Section A.  Chapter 135, RSMo, is amended by adding thereto one new section, to be known as section 135.825, to read as follows:

135.825.  1.  As used in this act, the following terms shall mean:

(1)  "Director", the director of the department of economic development;

(2)  "Scholarship charity", a charitable organization in this state that is exempt from federal taxation pursuant to section 501(c)(3) of the Internal Revenue Code, as amended, and that allocates at least ninety percent of its annual revenue for educational scholarships to children to allow them to attend a qualified school.  For purposes of this section, the phrase "qualified school" means any elementary or secondary school of a child's parents' choice which is situated in this state and does not discriminate on the basis of race, color, handicap, national origin or ancestry which a child may attend to meet the requirements of section 167.031, RSMo.  To qualify as a scholarship charity the charitable organization shall provide educational scholarships to students without limiting availability to students attending a particular school and shall give preference to students of families who demonstrate financial need;

(3)  "Taxpayer", a person, individual, firm, a partner in a firm, corporation or shareholder in a corporation.

2.  Any taxpayer which makes voluntary cash contributions to a scholarship charity shall receive a credit against the tax otherwise due pursuant to chapter 143, RSMo, other than taxes withheld pursuant to sections 143.191 to 143.265, RSMo, in an amount equal to fifty percent of all such contributions made during such taxpayer's taxable year; except that no taxpayer shall claim a credit pursuant to this section for any contribution made by the taxpayer or, in the case of a business taxpayer, an agent of the taxpayer, on behalf of the taxpayer's dependent, or in the case of a business taxpayer, on behalf of the agent's dependent.

3.  The amount of the tax credit claimed shall not exceed the amount of the taxpayer's state tax liability for the taxable year that the credit is claimed.  Any amount of credit that exceeds the tax due for a taxpayer's taxable year may be carried forward to any of the taxpayer's four subsequent taxable years.

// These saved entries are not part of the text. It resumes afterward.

The (110) face of NbO6ScTe [P-1, no. 2] was studied in ML-DFT (r2SCAN), where its E_vac − E_VBM equals 7.07 eV.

At the ML-r²SCAN+U level, orthorhombic B2Cr3O12 in Pbcn shows an electron effective mass m* of 7 m0.

According to ML-r²SCAN+rVV10, triclinic C21H15ClO2Zr in P-1 has an electron effective mass m* of 8 m0.

At the ML-r2SCAN level, rhombohedral Sc7CoCl12 in R3 shows an electron effective mass m* of 12 m0.

At the ML-r2SCAN level, tetragonal ErBi2O4Br in P4/mmm shows an electron effective mass m* of 0.27 m0.

At the ML-r²SCAN+rVV10 level, tetragonal Ba2TeSe in P4/mmm shows an electron effective mass m* of 0.4 m0.

At the ML-r²SCAN+rVV10 level, monoclinic C6H16I6O6 in P21/c shows an electron effective mass m* of 2.2 m0.

According to ML-r²SCAN+rVV10, La3InGa2N6 in Cc has an electron effective mass m* of 0.6 m0.

At the ML-r2SCAN level, La2CaNpO6 in P21/c shows an electron effective mass m* of 15 m0.

At the ML-r2SCAN level, rhombohedral Rb5InPb8 in R-3m shows an electron effective mass m* of 0.4 m0.

According to ML-r2SCAN, trigonal Mg2CaF6 in P-3m1 has an electron effective mass m* of 0.6 m0.

At the ML-r2SCAN level, orthorhombic Be9Si2GeP3N15 in Pna21 shows an electron effective mass m* of 0.8 m0.

According to ML-r2SCAN, cubic Ba2RuH6 in Fm-3m has an electron effective mass m* of 0.9 m0.

According to ML-r2SCAN, tetragonal CdIrSbO6 in P42nm has an electron effective mass m* of 5 m0.

According to ML-r²SCAN+rVV10, triclinic C32H36Cl2Ta4O4Os in P-1 has an electron effective mass m* of 16 m0.

According to ML-r2SCAN, SnSi31O64 in C2 has an electron effective mass m* of 0.8 m0.

At the ML-r²SCAN+rVV10 level, K2PbSnBr6 in R3 shows an electron effective mass m* of 0.8 m0.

A fitted model's guesses for possibly hypothetical materials:

| crystal | space group | system | method | remark | result |
|---|---|---|---|---|---|
| amorphous B61Ta30Sc9 oxide | - | - | ML-r2SCAN+rVV10 | a learned potential made the glass | per-atom formation energy -2.79 eV/atom |
| rutile IrO2 (110) on a monoclinic ScNbO4 (010) substrate | - | - | ML-r2SCAN+rVV10 with HSE06 band edges | this method failed a lab check | barrier height Φ_Bn 2.55 eV |
| ZnAl4P4S | P3m1 | (11-20) surface | ML-r2SCAN meta-GGA | - | r2SCAN-calculated adsorption energy E_ads for H2O -1.16 eV |
| InxGa1−xAs (x = 0.8125)/InAs interface, strained to InP (110) | - | - | ML-HSE06 with spin–orbit coupling | this method failed a lab check | valence band offset of In0.8125Ga0.1875As with respect to InAs -0.07 eV |
| (102)-oriented Na2SrZnAs2 surface | Pmc21 | - | ML-r2SCAN meta-GGA | - | E_vac − E_VBM 2.87 eV |
| Chevrel-phase KMo6S8 | - | - | ML-r2SCAN meta-GGA | - | incompressibility 55 GPa |
| Y2H8C13N14 | P21 | (10-2) surface | ML-r2SCAN meta-GGA | - | E_vac − E_VBM 6.70 eV |
| Ag2HfO3 | R-3c | - | ML-HSE06 hybrid DFT | - | predicted energy band gap 2.70 eV |
| KTa(PO4)2 | C2/m | - | ML-r2SCAN meta-GGA | - | static dielectric constant ε_0 9.3 |
| Li3Be6As3N10 | C2/c | - | ML-HSE06+D3 | - | predicted energy band gap 4.58 eV |
| LiTiSCl3 | P-31m | - | ML-HSE06 hybrid DFT | - | predicted energy band gap 1.77 eV |
| Ba2ZrS4 | P42/ncm | diffusion of interstitial sulfur, path: the easiest | ML-r2SCAN+rVV10 on a learned potential's paths | - | migration energy barrier 0.46 eV |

4.  The cumulative amount of tax credits allowed pursuant to this section shall not exceed five million dollars per fiscal year.

5.  The director shall determine, at least annually, which charities in this state may be classified as scholarship charities.  The director may require a charity seeking classification as a scholarship charity to provide any information reasonably necessary to make such a determination.  The director shall classify a charity as a scholarship charity if such charity meets the criteria provided in subdivision (2) of subsection 1 of this section.

6.  The director shall establish a procedure by which a taxpayer can determine if a charity has been classified as a scholarship charity, and by which such taxpayer can then contribute to such scholarship charity and claim a tax credit pursuant to this section.

7.  The director shall establish a procedure by which, from the beginning of the fiscal year until some point in time later in the fiscal year to be determined by the director, the cumulative amount of tax credits are equally apportioned among all charities classified as scholarship charities.  If a scholarship charity fails to use all, or some percentage to be determined by the director, of its apportioned tax credits during this predetermined period of time, the director may reapportion these unused tax credits to those scholarship charities that have used all, or some percentage to be determined by the director, of their apportioned tax credits during this predetermined period of time.  The director may establish more than one period of time and reapportion more than once during each fiscal year.  To the maximum extent possible, the director shall establish the procedure described in this subsection in such a manner as to ensure that taxpayers can claim all the tax credits possible up to the cumulative amount of tax credits available for the fiscal year.

8.  No rule or portion of a rule promulgated pursuant to the authority of this section shall become effective unless it has been promulgated pursuant to the provisions of chapter 536, RSMo.